### Exercise
Answer these questions from the Prometheus setup text:
1. Which command pulls the Prometheus docker image?
2. What value does the configuration file give for scrape_interval?
3. Under which dropdown on the Prometheus web page is "Targets" selected to verify the setup?

### Text under study
+ + +

Stats (of counter and gauge type) for enities such as http, tcp, ip, and service_groups is seen in the example response given above. Labels attached to each stat appear in the curly braces {} next to the stat name.

Prometheus and Grafana Integration

This section describes how to bring up basic Prometheus and Grafana containers to provide an end to end data collection and visualization setup.

Setup of Prometheus

These steps can be followed to setup a Prometheus container:

  1. Pull the docker image: docker pull prom/prometheus.

  2. Create the prometheus.cfg file as given below, and providie the Exporter's IP and Port in the place of <EXPORTER_IP> and <EXPORTER_PORT>. For example, the targets line might read - targets: ['10.100.200.3:8888'].

global:
  scrape_interval: 15s
  scrape_timeout:  10s

  external_labels:
    monitor: 'prometheus-monitor'

scrape_configs:
- job_name: prometheus

  static_configs:
  - targets: ['<EXPORTER_IP>:<EXPORTER_PORT>']
  1. Run the Prometheus container while providing the location of the prometheus.cfg file created in the above step:
    docker run -dt -p 9090:9090 -v /path/to/prometheus.cfg:/etc/prometheus/prometheus.cfg prom/prometheus:latest --config.file=/etc/prometheus/prometheus.cfg

  2. VERIFICATION: Go to the Prometheus web page and under the "Status" dropdown select "Targets". The exporter should appear as a target and in a few minutes time, must come up in UP state. This means that Prometheus is able to collect stats from the Exporter.

+ + +

### Information
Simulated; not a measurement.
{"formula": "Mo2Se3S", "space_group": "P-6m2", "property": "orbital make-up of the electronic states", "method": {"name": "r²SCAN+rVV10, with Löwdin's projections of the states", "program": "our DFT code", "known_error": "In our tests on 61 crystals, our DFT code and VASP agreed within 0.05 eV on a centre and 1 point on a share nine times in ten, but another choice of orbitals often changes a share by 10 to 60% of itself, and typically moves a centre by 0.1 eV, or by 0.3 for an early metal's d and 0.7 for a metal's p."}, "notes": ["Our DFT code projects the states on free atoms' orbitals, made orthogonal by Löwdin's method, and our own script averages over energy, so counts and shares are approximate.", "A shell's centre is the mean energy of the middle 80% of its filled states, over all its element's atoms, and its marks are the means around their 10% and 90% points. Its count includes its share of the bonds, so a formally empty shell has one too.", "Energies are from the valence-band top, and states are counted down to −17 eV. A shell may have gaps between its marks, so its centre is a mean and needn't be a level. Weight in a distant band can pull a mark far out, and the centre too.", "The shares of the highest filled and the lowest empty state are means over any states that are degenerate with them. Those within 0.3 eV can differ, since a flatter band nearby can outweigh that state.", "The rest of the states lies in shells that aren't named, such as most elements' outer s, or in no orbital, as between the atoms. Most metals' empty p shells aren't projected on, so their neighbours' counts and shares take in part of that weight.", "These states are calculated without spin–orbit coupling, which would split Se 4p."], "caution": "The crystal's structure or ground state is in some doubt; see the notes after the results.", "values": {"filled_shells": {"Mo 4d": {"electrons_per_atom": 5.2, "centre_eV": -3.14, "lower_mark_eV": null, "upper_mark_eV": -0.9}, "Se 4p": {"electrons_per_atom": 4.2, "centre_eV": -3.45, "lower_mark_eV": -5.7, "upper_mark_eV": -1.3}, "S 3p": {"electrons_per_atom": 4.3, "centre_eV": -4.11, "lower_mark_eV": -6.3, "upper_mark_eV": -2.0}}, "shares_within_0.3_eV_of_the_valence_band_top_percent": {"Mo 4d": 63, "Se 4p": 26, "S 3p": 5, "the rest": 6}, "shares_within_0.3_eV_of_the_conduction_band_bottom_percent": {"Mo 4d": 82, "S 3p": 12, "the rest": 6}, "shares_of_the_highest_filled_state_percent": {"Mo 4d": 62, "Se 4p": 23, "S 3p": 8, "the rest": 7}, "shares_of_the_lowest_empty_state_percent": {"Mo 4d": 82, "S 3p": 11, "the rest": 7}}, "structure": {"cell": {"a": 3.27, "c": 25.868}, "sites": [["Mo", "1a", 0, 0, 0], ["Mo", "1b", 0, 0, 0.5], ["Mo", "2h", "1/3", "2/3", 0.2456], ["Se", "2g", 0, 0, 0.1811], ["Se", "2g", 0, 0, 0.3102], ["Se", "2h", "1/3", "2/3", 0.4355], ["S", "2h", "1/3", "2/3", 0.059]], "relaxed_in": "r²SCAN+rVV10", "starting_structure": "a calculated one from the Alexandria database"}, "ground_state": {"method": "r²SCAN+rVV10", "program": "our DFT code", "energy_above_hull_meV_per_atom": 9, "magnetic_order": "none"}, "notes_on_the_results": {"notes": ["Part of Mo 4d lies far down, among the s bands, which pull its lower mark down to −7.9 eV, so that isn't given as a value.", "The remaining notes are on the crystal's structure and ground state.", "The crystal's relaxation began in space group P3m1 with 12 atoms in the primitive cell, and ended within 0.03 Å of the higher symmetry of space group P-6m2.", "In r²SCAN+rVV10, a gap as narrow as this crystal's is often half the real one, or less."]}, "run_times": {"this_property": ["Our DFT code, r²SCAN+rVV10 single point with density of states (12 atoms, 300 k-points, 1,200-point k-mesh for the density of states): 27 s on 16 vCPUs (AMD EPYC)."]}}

+ + +

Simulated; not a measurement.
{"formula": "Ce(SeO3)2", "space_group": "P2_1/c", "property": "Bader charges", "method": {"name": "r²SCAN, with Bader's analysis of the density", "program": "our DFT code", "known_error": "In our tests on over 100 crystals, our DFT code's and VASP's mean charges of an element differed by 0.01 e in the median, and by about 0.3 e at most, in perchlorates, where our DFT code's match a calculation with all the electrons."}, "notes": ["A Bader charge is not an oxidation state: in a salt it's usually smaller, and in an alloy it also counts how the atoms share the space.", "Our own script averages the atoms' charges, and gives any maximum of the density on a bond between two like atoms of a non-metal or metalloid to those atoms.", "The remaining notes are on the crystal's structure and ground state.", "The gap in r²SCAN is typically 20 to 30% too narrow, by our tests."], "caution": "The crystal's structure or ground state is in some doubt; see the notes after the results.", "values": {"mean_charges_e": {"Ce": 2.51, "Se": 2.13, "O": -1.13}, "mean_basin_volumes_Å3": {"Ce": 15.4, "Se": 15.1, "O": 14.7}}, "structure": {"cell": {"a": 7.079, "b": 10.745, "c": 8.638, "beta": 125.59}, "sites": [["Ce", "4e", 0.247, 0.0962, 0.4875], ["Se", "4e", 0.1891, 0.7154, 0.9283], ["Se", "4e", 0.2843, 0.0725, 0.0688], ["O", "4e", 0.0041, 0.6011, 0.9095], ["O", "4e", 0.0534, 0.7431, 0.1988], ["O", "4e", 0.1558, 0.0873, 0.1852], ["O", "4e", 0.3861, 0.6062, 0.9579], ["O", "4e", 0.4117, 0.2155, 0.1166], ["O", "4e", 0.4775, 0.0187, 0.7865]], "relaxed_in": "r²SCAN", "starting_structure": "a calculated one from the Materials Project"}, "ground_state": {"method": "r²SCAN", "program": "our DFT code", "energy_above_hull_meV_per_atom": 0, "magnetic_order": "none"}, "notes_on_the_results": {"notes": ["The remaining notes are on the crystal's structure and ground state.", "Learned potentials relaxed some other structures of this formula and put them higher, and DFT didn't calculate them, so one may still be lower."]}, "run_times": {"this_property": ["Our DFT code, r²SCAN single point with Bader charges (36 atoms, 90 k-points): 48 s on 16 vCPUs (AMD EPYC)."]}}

+ + +

### Finished task
1. docker pull prom/prometheus
2. 15s
3. "Status"